The question about "effective tournaments" is how well rewards are correlated with ability. In chess or golf, the correlation is very strong. It seems to me to be highly probable that Gary Kasparov was indeed the most talented chess player of his era, and that Tiger Woods is the most talented golfer today.

Compare the professional tennis tournament to the pop music tournament. I think that it is a safe bet that your local tennis pro cannot play as well as Venus Williams. However, it would not be safe to bet that it would be hard to find a local lounge singer who is as good as Britney Spears.

If there were an equation that tried to predict market rewards in popular music on the basis of creativity and talent, it would not work very well. In statistical jargon, the R-squared of that regression would be low, and the residual errors would be large.

My guitar-playing would not even get me into a local band. On the other hand, I am competing in an artistic tournament. I am writing a book that falls under the category that publishers call "trade, business." That is, it is targeted at a business audience, and it is to be distributed through ordinary ("trade") bookstores, rather than as a textbook.

Within the trade business category, the past year or so has been dominated by a particular book. This reigning champion--the Gary Kasparov or Tiger Woods that the rest of us are gunning for--is called Who Moved My Cheese?. From the description, the book sounds even worse than the title. Something tells me that the book business is not an effective tournament.

People have a hard time accepting the fact that their creativity is not much valued. For example, most web designers complain that their work is not appreciated. Jakob Nielsen constantly tells Web designers to tone down their sites and make them usable. Instead, web designers continue to show off, to the irritation of consumers.

It is as if Nielsen were telling prospective musicians that their best chances of success in rock would come from building a band around drums, bass, and guitar. Finding this advice too stifling, the creative geniuses attempt to form a group consisting of xylophone, kazoo, and tuba. The market often is unkind to originality.

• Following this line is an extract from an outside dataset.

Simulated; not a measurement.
{"material": "amorphous C₉₅H₅ at 3.457 g/cm³", "nominal_atomic_percent": {"C": 95.0, "H": 5.0}, "how_its_cells_were_made": "Learned potentials (NEPs) cooled 6 melts of about 104 atoms (starting temperature 4000 K) at 35 to 560 K/ps, at the stated density. Of several coolings of each, the amorphous one of lowest energy was annealed by the learned potential PET-MAD. The amorphous ones were 6 from NEP89. VASP, in r²SCAN+rVV10 without spin, then relaxed each glass's atoms at 0 K. Springs hindered gas molecules from forming while it was hot. The density is an input. So fast a quench leaves far more dangling bonds than a real film has, and the composition may really crystallise or unmix.", "cell": "Number 2 of 6. One cell's values scatter about the glass's.", "atoms_in_the_cell": {"C": 98, "H": 4}, "structure": {"method": "A learned potential's quench, last relaxed in r²SCAN+rVV10 by our DFT code.", "cubic_cell_side_angstrom": 8.278, "positions_angstrom": {"C": [[7.21, 2.17, 5.49], [4.19, 4.01, 3.64], [7.4, 5.55, 7.72], [3.84, 6.8, 2.6], [6.29, 1.0, 0.04], [5.91, 2.47, 1.9], [3.89, 2.63, 3.43], [3.64, 4.42, 4.98], [1.98, 6.14, 1.26], [2.52, 3.48, 5.64], [7.15, 0.16, 3.83], [5.98, 4.99, 4.84], [3.36, 5.78, 1.74], [2.91, 5.84, 4.92], [6.16, 2.13, 4.39], [6.53, 2.96, 3.18], [4.8, 7.54, 4.91], [8.06, 3.18, 2.84], [2.68, 0.78, 4.34], [7.39, 6.71, 1.66], [6.58, 1.19, 1.52], [0.09, 7.86, 8.09], [1.99, 6.3, 8.07], [2.19, 0.68, 0.1], [6.07, 5.17, 2.64], [1.0, 7.91, 5.54], [0.1, 7.82, 1.3], [4.17, 0.49, 4.1], [8.02, 1.12, 1.47], [4.15, 2.11, 0.41], [0.73, 3.3, 0.38], [2.07, 2.86, 0.91], [2.9, 7.76, 7.86], [0.52, 6.56, 7.51], [0.57, 5.78, 3.25], [5.97, 6.36, 7.45], [1.08, 0.85, 6.2], [1.58, 2.86, 4.55], [0.66, 3.78, 7.15], [6.02, 7.2, 1.78], [6.08, 0.23, 2.46], [5.25, 3.24, 6.61], [2.81, 2.04, 8.14], [6.01, 3.37, 0.71], [1.49, 7.01, 3.28], [7.39, 5.11, 5.4], [6.93, 2.38, 8.02], [4.78, 3.39, 8.06], [0.84, 0.85, 7.7], [7.35, 5.33, 0.87], [1.84, 4.47, 6.53], [0.41, 1.77, 2.58], [3.83, 6.81, 5.81], [0.45, 4.96, 4.52], [0.09, 4.23, 1.44], [4.93, 4.56, 5.82], [3.73, 8.12, 1.85], [4.58, 5.49, 0.83], [5.67, 6.57, 4.23], [4.19, 7.9, 0.42], [6.56, 7.41, 6.55], [1.15, 5.05, 2.05], [0.59, 3.66, 3.97], [5.22, 6.83, 0.48], [4.66, 0.73, 6.66], [6.0, 4.78, 1.23], [4.5, 2.06, 2.11], [5.28, 6.41, 2.84], [7.47, 6.12, 2.99], [3.35, 8.11, 6.51], [2.3, 0.43, 1.61], [5.73, 4.2, 3.6], [2.49, 2.1, 3.58], [7.09, 7.0, 4.15], [4.73, 5.67, 6.77], [6.75, 3.0, 6.69], [3.01, 2.27, 6.45], [4.66, 1.92, 4.56], [1.46, 7.48, 1.86], [1.37, 8.18, 4.16], [4.43, 2.1, 6.06], [7.58, 4.36, 6.75], [4.62, 0.64, 2.65], [7.51, 6.61, 5.55], [5.67, 0.02, 5.82], [4.86, 0.88, 8.12], [4.05, 4.84, 7.93], [0.39, 1.84, 5.07], [0.25, 0.91, 3.81], [0.03, 1.96, 0.2], [2.65, 5.09, 7.57], [1.48, 5.51, 5.49], [0.65, 6.67, 6.04], [2.82, 6.43, 3.57], [6.57, 0.87, 4.99], [1.86, 1.83, 2.21], [7.08, 8.23, 7.61], [2.52, 0.98, 5.87]], "H": [[3.73, 4.58, 2.83], [0.68, 2.83, 6.66], [1.88, 4.38, 2.46], [2.72, 3.67, 1.2]]}}, "density": {"method": "It's an input.", "g_per_cm3": 3.46}, "pressure": {"method": "The static pressure at that density, in r²SCAN+rVV10 by our DFT code.", "known_error": "It was within 1.5 GPa of VASP's in 19 films. It depends on the quench, and isn't a prediction of a deposited film's stress.", "caution": "Some of these results are doubtful; see the notes after them.", "gpa": 24.4, "notes_on_the_results": {"caution": ["At this density the quenched network is strongly compressed, so the values below aren't those of a film that is free of stress."]}}, "thermal_conductivity": {"method": "Calculated by the harmonic theory of Allen and Feldman, in r²SCAN+rVV10 without spin, by our plane-wave PAW DFT code. That relaxed the cell's atoms again at its volume, to 0.003 eV/Å, and found its force constants by perturbation theory, at 500 eV and the k-point (¼, ¼, ¼). They were interpolated to 4×4×4 wavevectors. The long-ranged forces of the Born charges are left out in this cell, where the filled and empty levels at that k-point, which may be a defect's, lie within 0.5 eV, and the levels there are smeared by 0.05 eV. A mode's diffusivity sums its couplings to the others by the heat flux, and we gave that sum's delta function a Gaussian's standard deviation of 3.3 meV, which is four spacings of the lower half of the modes. The modes have Bose–Einstein statistics, and the structure is frozen at every temperature. Anharmonicity, the long free paths of sound waves, any electrons' heat and a film's interfaces are left out.", "known_error": "It failed its check, and can read far too low. For 17 films of silicon nitride, silicon and carbon at room temperature, it gave a median 0.7 of the measured value, and 0.4 to 1.0 for eight in ten. It told them apart no better than one constant does. Hydrogenated silicon came out at a third of the measured value, and a bulk diamond-like carbon at under a tenth. Three carbon films read 0.8 to 1.5 at room temperature, and 0.4 to 0.9 at 100 K.", "cautions": ["Some of these results are doubtful; see the notes after them."], "at_300_k_w_per_m_k": 2.72, "along_x_y_and_z_at_300_k_w_per_m_k": [2.84, 2.42, 2.91], "by_temperature_w_per_m_k": {"100 K": 0.492, "150 K": 1.05, "200 K": 1.65, "250 K": 2.22, "300 K": 2.72, "400 K": 3.5, "500 K": 4.03, "600 K": 4.4}, "notes_on_the_results": {"cautions": ["In this cell, halving or doubling the Gaussian changes the value at 300 K by 25%.", "In this cell, halving or doubling the Gaussian changes the value at 100 K by 63%."]}}, "run_times": ["r²SCAN+rVV10 relaxation, perturbation theory and Allen–Feldman sums in our DFT code (102 atoms): 259 s on 16 vCPUs (AMD EPYC)."]}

The Internet and the Role of Distributors

When the World Wide Web hit the scene, many rockers became aware of the Internet. Some thought that the Internet would eliminate distributors, allow musicians to sell directly to the public, and thereby solve the problems that had previously existed with market compensation of creative work.

The theory that distributors are the root of all evil holds that:

If distributors were eliminated, the thinking goes, the musicians would earn more money, and the correlation between quality and popularity would be higher.

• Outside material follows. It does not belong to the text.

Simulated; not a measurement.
{"formula": "SrMgSbF", "space_group": "P4/nmm", "property": "point defect", "of": {"defect": "Li on Mg's site"}, "method": {"name": "DD-RSH-CAM supercell at one k-point, with the atoms held where r²SCAN left them after a search in PBEsol, and corrected for its size", "program": "VASP 6.6.1, with our DFT code for the band gap and the permittivities, and pydefect 0.10.1 for the correction", "known_error": "Four deep acceptors' levels were 0.4 to 1.2 eV deeper than measured."}, "notes": ["Charges from +1 to −1 were calculated, in a supercell of 48 atoms whose images lie 10.0 Å apart. There, at one mean-value k-point, away from Γ, VASP relaxed eight defect structures with PBEsol, and then, with r²SCAN, the best at each charge that the defect held. A relaxation stops, often at its first step in the second functional, once it is predicted to gain under 4 meV more in the first or 8 meV in the second, and that gain is counted. One that runs out of steps may have up to 50 meV left. The size correction (after Kumagai and Oba) uses a static permittivity of 14.8 to 15.7 by axis.", "Only the nearest neighbours are listed, so longer bonds may be left out.", "A shallow level's depth isn't the hybrid's own, since the model takes its mass and permittivity from the study in r²SCAN. In our tests on seven alkali halides, DD-RSH-CAM's gap was within 0.45 eV of the measured one in five, and 0.8 and 1.3 eV too wide in the two fluorides. So this gap may be too wide, and levels may lie nearer one edge or both than is given.", "The remaining notes are on the crystal's structure and ground state.", "The gap in r²SCAN is typically 20 to 30% too narrow, by our tests.", "With spin–orbit coupling a gap in r²SCAN is usually too narrow, so it needn't be nearer the real one than the gap without."], "caution": "Some of these results are doubtful; see the notes after them.", "structure": {"origin_choice": 2, "cell": {"a": 4.467, "c": 9.442}, "sites": [["Sr", "2c", 0.25, 0.25, 0.3725], ["Mg", "2a", 0.75, 0.25, 0], ["Sb", "2c", 0.25, 0.25, 0.8121], ["F", "2b", 0.75, 0.25, 0.5]], "relaxed_in": "r²SCAN", "starting_structure": "a calculated one from the Alexandria database"}, "values": {"host_band_gap_eV": 1.98, "stable_charges": [0, -1], "transition_levels": [{"charges": "0/-1", "above_valence_band_eV": 0.03, "below_conduction_band_eV": 1.94, "kind": "shallow acceptor"}]}, "ground_state": {"method": "r²SCAN", "program": "our DFT code", "energy_above_hull_meV_per_atom": 24, "magnetic_order": "none"}, "notes_on_the_results": {"notes": ["VASP then ran DD-RSH-CAM on two of the defect's structures and on the perfect cell, with the atoms held. Those are the states that were stable in r²SCAN or might become so, and the hybrid hasn't tested any other charge. The valence-band top is the perfect cell's highest level, moved by r²SCAN's step from its k-point to the true top, and the gap of 2.0 eV is DD-RSH-CAM's by our DFT code. These values leave out spin–orbit coupling, which narrows the ground state's gap by 0.17 eV. DD-RSH-CAM's share of exact exchange falls from 100% at short range to 16% at long range, which is the inverse of the crystal's electronic permittivity, and is half way between at 0.4 Å.", "As the Fermi level rises through the gap, the defect's charge goes from 0 to −1. (0/−1) is shallow: no deeper state of its hole was found, and a hydrogen-like model with a calculated band mass of 0.55 free-electron masses binds it by roughly 0.033 eV. No positive state was found to be stable in the gap.", "Counting from the valence-band top, the study from r²SCAN's energies, in HSE06's gap of 1.7 eV, has (0/−1) shallow, about 0.033 eV from the valence-band top by a hydrogen-like model.", "At a charge of −1, it has 4 Sb at 2.86 Å and 4 Mg at 3.07 Å, where Mg had 4 Sb at 2.85 Å and 4 Mg at 3.16 Å.", "In DD-RSH-CAM some of the charge is in a band at a charge of 0, so that state is left out.", "These further numbers aren't settled. A state at a charge of 0 isn't counted, since some of the charge is in a band. If it is counted, then by DD-RSH-CAM's own states, at 0 and −1, (0/−1) lies 0.45 eV above the valence-band top. The energy of so spread a hole depends on the cell. At its one k-point, the perfect crystal's highest filled level lies 0.06 eV below the valence-band top, and the hole gains up to 0.27 eV by exchange with itself."]}, "run_times": {"this_property": ["Our DFT code, r²SCAN DFPT permittivity and Born charges with their ground state (8 atoms, 72 k-points, 200-point k-mesh for the density and further k-points of its own for the field's response): 97 s on 4 vCPUs (AMD EPYC).", "Our DFT code, RPA@r²SCAN dielectric matrix at one q-point with its ground state (8 atoms, 4 k-points, 786 empty bands, 150 eV screening cutoff): 21 s on 16 vCPUs (AMD EPYC).", "Our DFT code, DD-RSH-CAM single point (8 atoms, 75 k-points): 30 s on 16 vCPUs (AMD EPYC).", "Our DFT code, DD-RSH-CAM's screened stand-in single point with band energies (8 atoms, 75 k-points, bands at 3 k-points): 50 s on 16 vCPUs (AMD EPYC).", "Our DFT code, HSE06 single point with band energies (8 atoms, 75 k-points, bands at 3 k-points): 37 s on 16 vCPUs (AMD EPYC).", "Our DFT code, r²SCAN single point with band energies (8 atoms, 147 k-points, bands at 4 k-points): 7 s on 4 vCPUs (AMD EPYC).", "Our DFT code, r²SCAN DFPT Γ-point phonons, permittivity and Born charges with their ground state (8 atoms, 72 k-points, 200-point k-mesh for the density and further k-points of its own for the field's response): 53 s on 16 vCPUs (AMD EPYC).", "pydefect, finite-size charge corrections, 8 runs: 2 to 4 s each on 4 vCPUs (AMD EPYC), summing to 23 s.", "Its runs, timed or not, include those on the perfect crystal, and the semilocal search for the defect's structures."]}}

It turns out that the Internet is indeed threatening to upset the traditional distribution system for pop music. However, no matter what new system emerges, my guess is that the effect on the equilibrium compensation for musicians is likely to be small.

Fundamentally, there is a lot of supply in the market for pop music. Because there are so many people willing to supply services at a relatively low wage rate, the average wage rate is never going to get very high, regardless of what happens to the distribution system.

The other problem--the poor correlation between talent and commercial success--probably reflects consumer network effects. Much of the reason that my daughters like the groups that they do is because their friends like those groups. As the popularity of a band builds, it starts to feed on itself as more consumers recommend the band to one another. Unless the Internet reduces network effects--and I can think of no reason that it should--the random component in success will continue to be large.

What is true in rock 'n' roll is true in many other creative fields. If you are waiting for the Internet to deliver an equilibrium in which creative artists are highly paid and there is a strong, systematic relationship between talent and success, do not hold your breath.